1. George Ball, a lawyer of Spotsylvania County, wrote to GW on 16 Jan. from Lancaster County seeking to buy a tract of land in Gloucester County owned by GW. GW responded on 1 Feb. setting forth the terms on which he would sell it. For a description of the 400–acre tract in Gloucester County which GW acquired in 1789 from John Dandridge in partial payment of a debt, see the source note in John Dandridge to GW, 27 Oct. 1788. George Ball’s initial letter to GW of 16 Jan. 1797 reads: “I am informed by Mr Geo: Fitzhugh of your wish to Sell the tract of Land which you hold in Gloucester County (this State) and that he had been on a Contract with you for sd land, but had since declined it. Your letter to him dated the 28 of Jan: 1796 (which I now have before me) fully acquaints me with your terms—I will purchase of you—but if it should answer your purpose as well, should be glad if the second payment could be extended to a farther date, that is, a fourth at the conveyan[c]e, the other fourth in two years and so on in one or two years untill the payment be compleated. the Land I had reather be its own security. of your inclination still to sell, your Agent if any (in this State) by whome you sell and your terms if alter’d, be so good to let me know immediately by post” (DLC:GW).

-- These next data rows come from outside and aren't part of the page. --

{"formula": "Ag3CuGe2S6", "sg": "No. 1", "xc": "r²SCAN", "ρ_calc [g/cm³]": 4.761, "average distance from each atom to its closest neighbor [Å]": 2.292, "unit-cell edge length a [Å]": 6.742, "cell length b [Å]": 6.818, "length of lattice vector c [Å]": 6.861, "mean Cu–neighbor distance (4 nearest neighbors) [Å]": 2.294}
{"formula": "indium gallium nitride (In2GaN3)", "sg": "No. 146", "case": "V_Ga^0 (site 1 of 2), 24 atoms per supercell", "xc": "r²SCAN", "net μ_spin per cell [Bohr magnetons]": 3, "largest atomic spin magnetic moment [Bohr magnetons]": 0.694}
{"formula": "NbFr2SeBr5", "sg": "No. 107", "xc": "HSE06", "ΔH_f [eV atom⁻¹]": -1.45}
{"formula": "TaTi3C2N2", "sg": "No. 166", "xc": "r2SCAN+SOC", "D(E) averaged from about 0.4 eV below to about 0.4 eV above E_F [states/eV per atom]": 0.360}
{"formula": "Ru4Cs2As3P", "sg": "No. 38", "xc": "PBEsol", "ΔH_f [eV atom⁻¹]": -0.44}
{"formula": "Ge3As2P", "sg": "No. 12", "xc": "rVV10", "ΔH_f [eV atom⁻¹]": -0.02}
{"formula": "Zn6S3SeTe2", "sg": "P1", "case": "Cl substituting for S (site 1 of 3), 1 in 6", "xc": "HSE06", "theoretical largest spacing between adjacent energy levels near the Fermi level [eV]": 1.657, "theoretical gap between the highest occupied and lowest unoccupied levels [eV]": 0.000}
{"formula": "La2GeI2", "case": "Se substituting for I in a sheet, 1 in 14", "xc": "PBEsol", "remark": "doubtful", "electron work function [eV]": 4.76}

GW’s response of 1 Feb. from Philadelphia reads: “Sir, Your letter of the 16th Ulto has been reed. If Mr George Fitzhugh has given up the idea of purchasing my land in Gloucester county, I am willing that you should have it on the terms it has been offered to him. which are, for the nett sum it cost me, with interest thereon, from the date of my purchase to the date of my conveyance: one fourth of which to be paid at the signing of the Deed, the other three fourths in three annual payments, with interest.
“Although the latter payments would be most agreeable to me, I should have no material objection to wait two years for the second fourth, and annually for the other two fourths; but in either case interest (in order to make myself whole) will be expected.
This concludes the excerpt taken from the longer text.